She understood I was a CEO just fine. Everybody on the Road Show seemed to know it too. I just walked the way I walked. Told jokes. Told them when I wasn’t sure and they were so refreshed they bought our stock. Maria was right. All this corporate nonsense was just that. The trick was to be ourselves.

As it turned out, investors got to see how I acted as a CEO under fire rather than just having to judge from a canned presentation. This occurred when, only two days into our Road Show, AT&T announced they were going into the Internet business. Not only were they going into it, but they were offering free Internet service for up to ten hours per month to all their millions of clients, and matching our price to any of their clients who wanted unlimited service.

The market immediately went into a panic. The value of the other Internet provider stocks went into free fall. Some fund managers started canceling appointments to even see us. Market pundits in front-page stories around the world began to hail this as the start of the great phone giant’s total domination of the Internet business (and the probable death of our offering). Even the team of Cowen personnel with whom we were traveling, along with the people back at the main office, went into a panic.

Everyone wanted to know whether I was also panicking and ready to give up and, if not, how I was planning to sell stock that it seemed nobody really wanted.
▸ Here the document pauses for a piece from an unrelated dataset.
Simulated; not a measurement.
{"formula": "SiO2", "space_group": "P3_221", "property": "vacancy", "of": {"defect": "Si vacancy", "charge": 0}, "method": {"name": "r²SCAN supercell, relaxed in a fixed cell", "program": "dft", "known_error": "In 25 pure metals the vacancy's energy was 0.3 eV from the measured one on average and up to 1.1 eV off, and five vacancies other than O's in compounds with a gap were 0.2 to 1.1 eV too low; no alloy or metallic compound was checked, and of magnetic compounds only two oxides, whose O vacancies were 0.3 and 0.9 eV too high."}, "notes": ["Only the neutral defect was calculated, though in a crystal with a gap a charged one may cost less.", "The remaining notes are on the crystal's structure and ground state.", "The gap in r²SCAN is typically 20 to 30% too narrow, by our tests."], "values": {"formation_energy_with_its_atom_put_in_its_element_eV": null, "element_as": null, "change_of_net_moment_muB": null}, "structure": {"cell": {"a": 4.923, "c": 5.418}, "sites": [["Si", "3a", 0.4693, 0, "2/3"], ["O", "6c", 0.1448, 0.7315, 0.5483]], "relaxed_in": "r²SCAN", "starting_structure": "a measured one from the Crystallography Open Database"}, "ground_state": {"method": "r²SCAN", "program": "dft", "energy_above_hull_meV_per_atom": 0, "magnetic_order": "none"}, "notes_on_the_results": {"notes": ["Its energy isn't settled. Of the 34 atoms over 5.0 Å away, it moves 2 by more than the 0.5 Å that is allowed. The largest such move is O's 0.65 Å, so the supercell may be too small for it, or the crystal unstable. In a supercell of 81 atoms that repeats every 10.1 Å, the calculation gave 15.04 eV for the vacancy, against Si (space group Fd-3m). A lone vacancy's energy in this crystal may be very different, so nothing here counts as a value. A learned potential (PET-OMat) gave DFT its first guess. Six further starting structures for DFT had a new bond or two between the vacancy's anions. Those gave no clearly lower form."]}, "run_times": {"this_property": ["The learned potential PET-OMat, relaxations of a supercell with a vacancy (80 atoms, 1 defect position): 2.5 min on 16 vCPUs (AMD EPYC).", "r²SCAN relaxation in a fixed cell, 11 runs (2×2×2 k-mesh): from 27 s (80 atoms, 8 steps) to 70 s (80 atoms, 15 steps) on 16 vCPUs, summing to 8.6 min.", "r²SCAN single point, 20 runs (80 atoms): from 13 s (2×2×2 k-mesh) to 84 s (2×2×2 k-mesh, spin-polarised) on 16 vCPUs, summing to 12 min.", "r²SCAN single point, 2 runs (9 atoms): 9 s (72 k-points) and 12 s (243 k-points) on 4 vCPUs (Intel Xeon).", "Together these used 6.1 vCPU-hours.", "Its runs, timed or not, include those on the perfect crystal, but not any shared ones behind its element's energy."]}}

Surprisingly, even to myself, I was not panicking at all. I had a feeling that, having come so far against all rational expectations, we were no longer subject to normal laws. Rather, like the ’69 Jets under Joe Namath, we had become a team of destiny. Nobody had expected us to win even a game, but there was a spirit within us that kept us coming back again and again, so many times against all odds. Soon everybody, including me, began to feel that in some almost metaphysical way we just could not be stopped.

The whole situation was so surreal that I had ceased feeling like a participant and had become a sort of audience watching disconnectedly in fascination. I was playing my leading role in the unlikely drama that had become my life. From this perspective I thought the AT&T announcement was actually a great dramatic opportunity. Great leaders, after all, only get to be great when they rise to the challenge of adversity. Without the American Revolution, the Civil War, and World War II, no one would have ever heard of, much less seen, the greatness of Washington, Lincoln, or Churchill. Here was my opportunity to show leadership. Everyone, even fund managers, wants to go with a hero, so all I had to do was overcome AT&T’s challenge and the offering was secured. To me, it was fourth down and long yardage in the Super Bowl. I was Joe Namath, and my team had the ball. All I needed was a great play.

As I mentioned previously, it’s usually careful preparation that makes for the greatest “impromptu” victory. And for this challenge we were prepared. It came as no surprise to me that AT&T was entering the Internet business. If they didn’t, they would be laughingstocks on their way to becoming communications has-beens.